The Supreme Court recently held that no liability could be fixed on independent, non-executive directors who were not involved in the day-to-day functioning of the defaulting company. Directors of a company cannot be held criminally liable under section 138 read with section 141 of the Negotiable Instruments Act, 1881, if they were not responsible for conducting the business of the company.

The Supreme Court recently in the case of Sunita Palita & Others versus M/s Panchmani Stone Quarry arising out of S.L.P (Crl.) No. 10396 of 2019 set aside the judgement of the Hon'ble Calcutta High Court filed under section 138 and 141 of the Negotiable Instruments Act, 1881.

Brief facts:

  • M/s Panchmani Stone Quarry ("PSQ") had received a purchase order approximately worth Rs. 2 crores from MBL Infrastructure ("MBL") for the purchase of stone dust and stone aggregate. In lieu of the same, MBL had issued an A/c payee cheque amounting to Rs. 1,71,08,512, drawn in favor of PSQ which was duly signed by the Managing Director of MBL.
  • The said cheque was however dishonored for reasons that the A/c had been closed. Pursuant to the said dishonor, PSQ sent across to MBL, a demand notice under section 138 and 141 of the Negotiable Instruments Act. However, MBL failed to make the said payment.
  • As a result of the non-payment of dues even after the expiry of the notice period, the Respondent/PSQ filed a complaint case against MBL, its Managing Director, as well as the Independent, Non-executive Directors.
  • The Applicants, who are the Independent and Non-executive Directors, approached the Hon'ble Calcutta High Court under section 482 of the Cr.P.C., praying that the proceedings initiated in the above-mentioned matter filed under section 138 and 141 of the Negotiable Instruments Act be quashed, as they were not in any way involved in the day-to-day business being conducted by the said company being mere Independent and Executive Directors.
  • The Hon'ble Calcutta High Court had denied quashing of charges against the Accused persons on the ground that there is an inherent presumption of dishonesty along with the accused person being exposed to criminal liability in cases filed under section 138 and 141 of the Negotiable Instruments Act and that the powers of the High Court under section 482, Cr.P.C. are to be sparingly used.

The Supreme Court, while allowing the said appeal to set aside the judgement of the Hon'ble Calcutta High Court, held:

  • That the High Court failed to appreciate the fact that the Applicants were neither the Managing Directors nor the Joint Managing Directors of the Accused company/MBL, and neither were they the signatories of the dishonored cheque.
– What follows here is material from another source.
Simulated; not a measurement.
{"formula": "IrO2", "space_group": "P4_2/mnm", "property": "relaxed structure and ground state", "method": {"name": "optB86b-vdW", "program": "VASP 6.6.1", "in_general": "The crystal is relaxed with density functional theory in VASP, a plane-wave PAW code, using optB86b-vdW, a nonlocal van der Waals functional, with spin. DFT starts from a learned potential's guess (PET-MAD or PET-OMat) where that lies near the starting structure, and from the starting structure too where the guess goes far. A few collinear magnetic orders are tried wherever a moment survives, and the relaxation keeps the starting symmetry unless such an order lowers it. All this is at 0 K, for perfectly ordered crystals, without zero-point energy, spin–orbit coupling or a Hubbard U. VASP gives the energies, forces and stresses, and our own optimiser moves the atoms and the cell, with the stress corrected for the finite cutoff."}, "values": {"volume_Å3_per_atom": 10.72, "density_g_per_cm3": 11.58, "formation_energy_eV_per_atom": -0.947, "band_gap_eV": 0.0, "magnetic_order": "none"}, "structure": {"cell": {"a": 4.499, "c": 3.176}, "sites": [["Ir", "2a", 0, 0, 0], ["O", "4f", 0.3087, 0.3087, 0]], "relaxed_in": "optB86b-vdW", "starting_structure": "a measured one from the Crystallography Open Database", "before_relaxation": {"space_group": "P4_2/mnm", "cell": {"a": 4.505, "c": 3.159}, "sites": [["Ir", "2a", 0, 0, 0], ["O", "4f", 0.3077, 0.3077, 0]]}}, "measured": ["Measured at an unlisted temperature: a = 4.505 Å and c = 3.159 Å (Bolzan et al., Acta Crystallographica B, 1997; COD 2101854). The relaxed volume is 0.3% larger. In the measured cell, the relaxed fractional coordinates put every atom within 0.01 Å of its measured place."], "notes_on_the_results": {"notes": ["Relaxed IrO₂: space group P4_2/mnm, 6 atoms in the primitive cell, 10.72 Å³ per atom, 11.58 g/cm³", "Neighbours: Ir has 6 O (2 at 1.96 and 4 at 2.00 Å) [IrO₆ octahedron, angles 75 to 105°]. O has 3 Ir (1 at 1.96 and 2 at 2.00 Å). The shortest Ir–Ir distance is 3.18 Å.", "Formation energy: −0.947 eV per atom, from fcc Ir (space group Fm-3m) and O₂ molecules.", "Magnetism: no moments. No lower state came from starting with parallel or opposed spins.", "Band gap (optB86b-vdW): none, so it is a metal. The density of states at the Fermi level, averaged over about 0.1 eV, is 0.49 per eV per atom."]}, "run_times": {"this_calculation": ["VASP, optB86b-vdW single point, 10 runs: from 17 s (6 atoms, 200 k-points, light settings) to 71 s (12 atoms, 96 k-points, spin-polarised, light settings) on 16 vCPUs, summing to 6.8 min.", "The learned potential PET-OMat, finite-difference Hessian to precondition DFT's relaxation (6 atoms): 9 s on 4 vCPUs (AMD EPYC).", "VASP, optB86b-vdW relaxation (6 atoms, 300 k-points, 3 steps): 66 s on 16 vCPUs (AMD EPYC).", "VASP, optB86b-vdW single point with band energies (6 atoms, 648 k-points, bands at 183 k-points): 60 s on 16 vCPUs (Intel Xeon).", "Together these used 2.4 vCPU-hours."]}}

Hence, they cannot in any way be named as the accused person in the said case.
  • That a director of a company who was not in charge or responsible for the management or functioning of company at the time when the alleged offence takes place, will not be held liable under those provisions.
  • That the liability under section 138/141 of the Negotiable Instruments Act would only arise on if the Applicants were involved in the day-to-day functioning of the enterprise in any way, and not merely on the basis of designation or post that the person holds.

Our Analysis:

This decision reiterates the settled principle that though the identity of the company, including its brain, overlaps with that of its board (directors), it is imperative that only such individuals in that board are held criminally liable who manage the day-to-day affairs and are in the know of things. The principle is oft-quoted in authoritative decisions but it is a grim scenario out on the field where more often than not all individuals in the board of any company are impleaded along with the company in criminal cases.
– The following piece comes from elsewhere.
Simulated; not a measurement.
{"formula": "NiTeI2", "space_group": "P2_1/m", "property": "altermagnetism and spin splitting", "method": {"name": "r²SCAN+U+rVV10 (U = 2.4 eV on Ni)", "program": "dft", "known_error": "Its classing of a given order agreed with a second analysis for all 137 antiferromagnets in our tests, so it is as sure as the calculated order and structure."}, "notes": ["The values leave out spin–orbit coupling.", "The remaining notes are on the crystal's structure and ground state.", "In our tests on five chlorides and bromides, the gap in r²SCAN with a U was up to 1.5 eV too narrow.", "r²SCAN+U+rVV10 can choose the wrong magnetic order, or give one to a crystal that really has none."], "caution": "The crystal's structure or ground state is in some doubt; see the notes after the results.", "values": {"is_altermagnet": false, "largest_spin_moment_within_a_sphere_μB": 1.34}, "structure": {"cell": {"a": 6.918, "b": 4.078, "c": 9.554, "beta": 102.26}, "sites": [["Ni", "2e", 0.2365, 0.25, 0.0022], ["Te", "2e", 0.6223, 0.25, 0.1318], ["I", "2e", 0.7324, 0.25, 0.4226], ["I", "2e", 0.8727, 0.25, 0.8286]], "relaxed_in": "r²SCAN+U+rVV10 (U = 2.4 eV on Ni)", "starting_structure": "a guess, made by putting other elements into another crystal's structure, and relaxing or resizing it with learned potentials"}, "ground_state": {"method": "r²SCAN+U+rVV10", "program": "dft", "energy_above_hull_meV_per_atom": 138, "magnetic_order": "antiferromagnetic"}, "notes_on_the_results": {"notes": ["In the calculated order, spins are parallel out to 4.08 Å, and opposed in all of the Ni–Ni pairs at 4.19 Å. The real crystal's pattern can be another.", "It isn't an altermagnet, since a translation takes one spin's atoms to the other's, which makes the two spins' bands the same at every k-point. None of the orders that were searched is one.", "The remaining notes are on the crystal's structure and ground state.", "The crystal's relaxation began in space group P-1 with 8 atoms in the primitive cell, and ended within 0.03 Å of the higher symmetry of space group P2_1/m.", "The ground state's band edges weren't searched for again with spin–orbit coupling, so its gap with that may be too wide."]}}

The Supreme Court while pronouncing the above summarized judgment has safeguarded the rights of the Independent and Non- Executive Directors of a company and has also saved them from being made criminally answerable under section 138/141 of the N.I. Act, unnecessarily. The proceedings initiated in cases filed under section 138 of the N.I. Act should only implicate signatories of the dishonored cheque along with the managing directors/ other members of the company who were actively involved in the business and functioning of the defaulting company.